## Try it
List the four Windows versions that the text on directory services, LDAP and ADSI names for the computers on which directory service access applications run.

## Provided passage
╭──

There are many methods used to provide a directory service. Different methods allow various types of data to be stored in a directory, require the data to be referenced, queried, updated, protected, and so on. Some directory services are local, providing service to a restricted context, for example, the finger service on a single computer. Other services are global, providing service to a much broader context, for example, the entire Internet. Global services are usually distributed, meaning that the data they contain is shared across many computers which cooperate to provide the directory service. Typically, a global service defines a uniform namespace, which gives the same view of the data regardless of where the computer is in relation to the data.

 

Directory Entries

An LDAP directory is a collection of entries, which consist of one or more attributes each. Each attribute has one or more values and a type that determines the kind of information the values can hold and how those values behave during directory operations. The attribute types and object classes defined for LDAP clients are described in RFC 4510.

The entries are arranged hierarchically in a tree that is structured geographically and organizationally. Global entries, such as countries/regions, reside at the top of the tree, followed by state or national organizations, then organizational units, people, devices, or anything else that might be represented in a directory.

A directory entry is represented by its entry name, or relative distinguished name (RDN), and by its distinguished name (DN). The DN uniquely identifies each entry on a global level, and is derived by concatenating the RDN of an entry with the RDN of each of its ancestor entries.

 

Accessing Directory Information

The LDAP API provides functions that allow LDAP client applications to search for and retrieve information from an LDAP directory server, as well as functions for modifying directory entries, where such modifications are permitted. There are also functions that provide access control for servers, by allowing clients to authenticate themselves. The topics in the following sections describe these functions in greater detail.

LDAP and ADSI

Microsoft provides the Active Directory Service Interfaces (ADSI) for developing client-side directory service applications. ADSI consists of a directory service model and a set of COM interfaces. These interfaces enable development of network directory service access applications for computers running on Windows 2000 Professional, Windows NT Workstation, Windows 98 or Windows 95. ADSI uses an LDAP provider to communicate with Active Directory. ADSI can also access Novell NetWare Directory Services. ADSI can communicate with various directory services by using their native providers.

For more information about ADSI, see Active Directory Service Interfaces.

 

Active Directory Service Interfaces

Purpose

Active Directory Service Interfaces (ADSI) is a set of COM interfaces used to access the features of directory services from different network providers. ADSI is used in a distributed computing environment to present a single set of directory service interfaces for managing network resources. Administrators and developers can use ADSI services to enumerate and manage the resources in a directory service, no matter which network environment contains the resource.

ADSI enables common administrative tasks, such as adding new users, managing printers, and locating resources in a distributed computing environment.

Where applicable

Network Administrators can use ADSI to automate common tasks, such as adding users and groups, managing printers, and setting permissions on network resources.

Independent Software Vendors and end-user developers can use ADSI to "directory enable" their products and applications. Services can publish themselves in a directory, clients can use the directory to find the services, and both can use the directory to find and manipulate other objects of interest. Because Active Directory Service Interfaces are independent of the underlying directory service(s), directory-enabled products and applications can operate successfully in multiple network and directory environments.

╰──

## The data
╭──

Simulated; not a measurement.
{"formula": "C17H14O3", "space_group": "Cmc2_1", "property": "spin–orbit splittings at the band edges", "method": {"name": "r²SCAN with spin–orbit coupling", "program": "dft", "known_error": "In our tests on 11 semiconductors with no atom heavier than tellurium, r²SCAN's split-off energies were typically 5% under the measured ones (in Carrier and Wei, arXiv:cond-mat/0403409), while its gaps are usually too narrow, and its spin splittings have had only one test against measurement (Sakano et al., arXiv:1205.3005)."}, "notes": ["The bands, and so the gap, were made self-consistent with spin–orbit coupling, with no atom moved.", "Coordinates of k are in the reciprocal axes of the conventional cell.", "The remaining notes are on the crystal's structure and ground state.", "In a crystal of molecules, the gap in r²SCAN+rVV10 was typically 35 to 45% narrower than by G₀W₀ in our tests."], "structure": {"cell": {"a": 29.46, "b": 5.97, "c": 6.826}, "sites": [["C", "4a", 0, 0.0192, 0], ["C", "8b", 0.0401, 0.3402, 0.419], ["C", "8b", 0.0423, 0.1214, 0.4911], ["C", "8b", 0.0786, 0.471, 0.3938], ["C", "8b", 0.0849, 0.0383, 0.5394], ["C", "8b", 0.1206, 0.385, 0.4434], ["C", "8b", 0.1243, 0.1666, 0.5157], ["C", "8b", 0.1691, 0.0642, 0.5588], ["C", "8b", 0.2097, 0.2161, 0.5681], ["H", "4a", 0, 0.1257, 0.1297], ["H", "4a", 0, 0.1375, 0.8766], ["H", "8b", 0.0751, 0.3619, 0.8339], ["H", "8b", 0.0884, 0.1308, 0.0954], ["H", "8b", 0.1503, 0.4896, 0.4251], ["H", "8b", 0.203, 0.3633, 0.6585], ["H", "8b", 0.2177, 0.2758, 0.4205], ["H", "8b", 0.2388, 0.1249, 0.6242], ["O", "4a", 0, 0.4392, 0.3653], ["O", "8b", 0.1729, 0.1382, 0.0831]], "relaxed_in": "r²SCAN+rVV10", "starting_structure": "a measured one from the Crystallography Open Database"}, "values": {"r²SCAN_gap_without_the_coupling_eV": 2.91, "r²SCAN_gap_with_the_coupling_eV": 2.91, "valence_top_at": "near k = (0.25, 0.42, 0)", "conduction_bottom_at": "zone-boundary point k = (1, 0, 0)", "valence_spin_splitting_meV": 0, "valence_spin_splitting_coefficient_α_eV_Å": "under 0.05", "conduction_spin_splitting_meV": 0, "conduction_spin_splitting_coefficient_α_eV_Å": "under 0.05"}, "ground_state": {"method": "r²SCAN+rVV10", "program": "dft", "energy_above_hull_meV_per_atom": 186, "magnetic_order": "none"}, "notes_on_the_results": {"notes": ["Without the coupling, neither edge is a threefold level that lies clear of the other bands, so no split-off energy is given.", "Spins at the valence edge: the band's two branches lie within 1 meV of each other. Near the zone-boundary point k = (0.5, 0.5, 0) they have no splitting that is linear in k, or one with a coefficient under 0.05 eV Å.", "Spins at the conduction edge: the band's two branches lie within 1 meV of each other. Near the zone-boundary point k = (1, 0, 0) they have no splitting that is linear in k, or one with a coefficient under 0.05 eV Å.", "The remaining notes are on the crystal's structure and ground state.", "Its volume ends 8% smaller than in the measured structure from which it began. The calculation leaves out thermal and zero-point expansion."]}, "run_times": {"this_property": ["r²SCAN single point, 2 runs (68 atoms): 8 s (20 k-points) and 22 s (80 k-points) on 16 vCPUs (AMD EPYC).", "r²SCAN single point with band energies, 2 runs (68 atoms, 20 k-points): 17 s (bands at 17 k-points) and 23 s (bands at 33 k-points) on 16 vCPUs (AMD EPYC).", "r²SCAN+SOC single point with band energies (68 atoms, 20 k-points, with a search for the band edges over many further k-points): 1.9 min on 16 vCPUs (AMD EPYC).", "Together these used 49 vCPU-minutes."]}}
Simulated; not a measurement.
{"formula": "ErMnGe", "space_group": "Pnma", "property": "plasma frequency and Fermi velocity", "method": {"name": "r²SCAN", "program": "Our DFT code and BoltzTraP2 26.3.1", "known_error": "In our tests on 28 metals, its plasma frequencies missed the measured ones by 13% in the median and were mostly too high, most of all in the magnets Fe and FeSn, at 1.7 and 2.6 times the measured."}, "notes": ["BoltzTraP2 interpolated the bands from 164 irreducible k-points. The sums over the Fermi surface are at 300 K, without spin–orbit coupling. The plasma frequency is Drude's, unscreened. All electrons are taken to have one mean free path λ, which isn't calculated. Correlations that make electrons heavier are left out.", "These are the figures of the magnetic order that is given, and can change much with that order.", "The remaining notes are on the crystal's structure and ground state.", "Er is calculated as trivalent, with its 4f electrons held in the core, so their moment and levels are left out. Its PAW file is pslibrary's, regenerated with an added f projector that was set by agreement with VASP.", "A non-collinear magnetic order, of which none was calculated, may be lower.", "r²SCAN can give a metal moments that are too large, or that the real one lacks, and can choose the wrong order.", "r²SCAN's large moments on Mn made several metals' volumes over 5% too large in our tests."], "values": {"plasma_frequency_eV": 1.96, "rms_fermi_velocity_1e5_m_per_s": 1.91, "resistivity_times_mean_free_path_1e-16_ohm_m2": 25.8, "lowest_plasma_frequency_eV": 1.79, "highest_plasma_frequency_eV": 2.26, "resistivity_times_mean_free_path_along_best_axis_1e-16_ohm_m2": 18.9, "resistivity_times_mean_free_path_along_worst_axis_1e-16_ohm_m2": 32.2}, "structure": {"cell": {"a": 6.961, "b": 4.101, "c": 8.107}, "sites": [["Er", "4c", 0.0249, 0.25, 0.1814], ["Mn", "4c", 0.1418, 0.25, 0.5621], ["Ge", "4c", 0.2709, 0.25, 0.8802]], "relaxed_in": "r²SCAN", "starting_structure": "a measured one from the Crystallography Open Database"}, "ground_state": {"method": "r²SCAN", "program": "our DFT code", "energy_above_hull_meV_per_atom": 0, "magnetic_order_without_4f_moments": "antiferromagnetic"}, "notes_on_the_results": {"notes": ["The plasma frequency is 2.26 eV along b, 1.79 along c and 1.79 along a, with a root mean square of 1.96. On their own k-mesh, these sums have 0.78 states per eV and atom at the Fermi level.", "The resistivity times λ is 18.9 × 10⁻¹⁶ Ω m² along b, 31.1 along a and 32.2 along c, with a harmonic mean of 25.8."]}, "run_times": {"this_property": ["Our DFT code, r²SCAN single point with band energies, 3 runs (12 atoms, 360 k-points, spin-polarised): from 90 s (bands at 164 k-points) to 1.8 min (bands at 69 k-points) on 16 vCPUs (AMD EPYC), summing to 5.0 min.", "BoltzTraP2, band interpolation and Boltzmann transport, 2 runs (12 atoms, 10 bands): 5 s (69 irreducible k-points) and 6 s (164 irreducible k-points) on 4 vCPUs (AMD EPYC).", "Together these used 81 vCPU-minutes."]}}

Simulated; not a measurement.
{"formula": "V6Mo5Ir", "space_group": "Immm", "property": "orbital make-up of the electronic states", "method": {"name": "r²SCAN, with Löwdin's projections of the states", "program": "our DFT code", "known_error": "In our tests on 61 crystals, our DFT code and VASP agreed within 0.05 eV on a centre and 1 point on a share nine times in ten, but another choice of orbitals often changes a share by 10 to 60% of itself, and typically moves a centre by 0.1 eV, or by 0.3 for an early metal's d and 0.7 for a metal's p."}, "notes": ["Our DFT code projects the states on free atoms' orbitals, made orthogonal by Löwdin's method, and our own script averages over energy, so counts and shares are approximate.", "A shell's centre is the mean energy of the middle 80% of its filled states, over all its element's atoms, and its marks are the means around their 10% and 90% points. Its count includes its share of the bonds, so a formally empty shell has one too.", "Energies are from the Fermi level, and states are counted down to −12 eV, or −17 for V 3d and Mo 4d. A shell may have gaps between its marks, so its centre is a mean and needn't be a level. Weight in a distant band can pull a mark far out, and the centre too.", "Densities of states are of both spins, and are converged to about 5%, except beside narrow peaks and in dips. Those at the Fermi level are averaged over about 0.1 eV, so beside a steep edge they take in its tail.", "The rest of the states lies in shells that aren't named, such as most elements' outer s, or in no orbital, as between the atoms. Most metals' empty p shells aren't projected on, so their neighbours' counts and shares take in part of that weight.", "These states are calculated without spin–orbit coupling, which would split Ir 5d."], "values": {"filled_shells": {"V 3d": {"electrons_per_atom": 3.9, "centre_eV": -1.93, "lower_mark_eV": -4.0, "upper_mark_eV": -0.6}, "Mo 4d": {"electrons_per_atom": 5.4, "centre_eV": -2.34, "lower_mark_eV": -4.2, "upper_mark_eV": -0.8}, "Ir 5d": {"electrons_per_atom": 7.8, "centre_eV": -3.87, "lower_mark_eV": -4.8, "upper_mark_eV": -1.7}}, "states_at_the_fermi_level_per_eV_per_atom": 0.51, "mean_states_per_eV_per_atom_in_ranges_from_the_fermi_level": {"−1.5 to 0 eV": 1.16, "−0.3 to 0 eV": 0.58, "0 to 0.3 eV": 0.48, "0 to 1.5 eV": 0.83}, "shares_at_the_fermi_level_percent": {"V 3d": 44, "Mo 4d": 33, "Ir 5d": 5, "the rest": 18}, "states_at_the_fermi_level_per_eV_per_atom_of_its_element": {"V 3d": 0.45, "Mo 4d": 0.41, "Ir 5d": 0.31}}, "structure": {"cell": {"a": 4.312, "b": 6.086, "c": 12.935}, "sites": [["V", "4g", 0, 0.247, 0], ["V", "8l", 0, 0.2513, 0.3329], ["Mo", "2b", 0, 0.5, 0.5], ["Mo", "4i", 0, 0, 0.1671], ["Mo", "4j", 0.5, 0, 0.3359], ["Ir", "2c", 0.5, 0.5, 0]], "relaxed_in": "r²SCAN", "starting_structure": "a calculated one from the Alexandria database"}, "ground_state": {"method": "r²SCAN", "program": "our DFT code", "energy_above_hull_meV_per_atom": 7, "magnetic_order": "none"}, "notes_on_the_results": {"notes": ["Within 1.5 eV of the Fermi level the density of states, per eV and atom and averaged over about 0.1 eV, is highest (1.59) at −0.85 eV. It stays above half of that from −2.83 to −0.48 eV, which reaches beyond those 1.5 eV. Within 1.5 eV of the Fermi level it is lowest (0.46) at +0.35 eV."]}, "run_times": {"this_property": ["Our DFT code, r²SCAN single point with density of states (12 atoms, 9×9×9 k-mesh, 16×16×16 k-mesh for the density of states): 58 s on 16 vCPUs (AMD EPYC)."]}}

╰──

## Solution
Windows 2000 Professional, Windows NT Workstation, Windows 98 and Windows 95.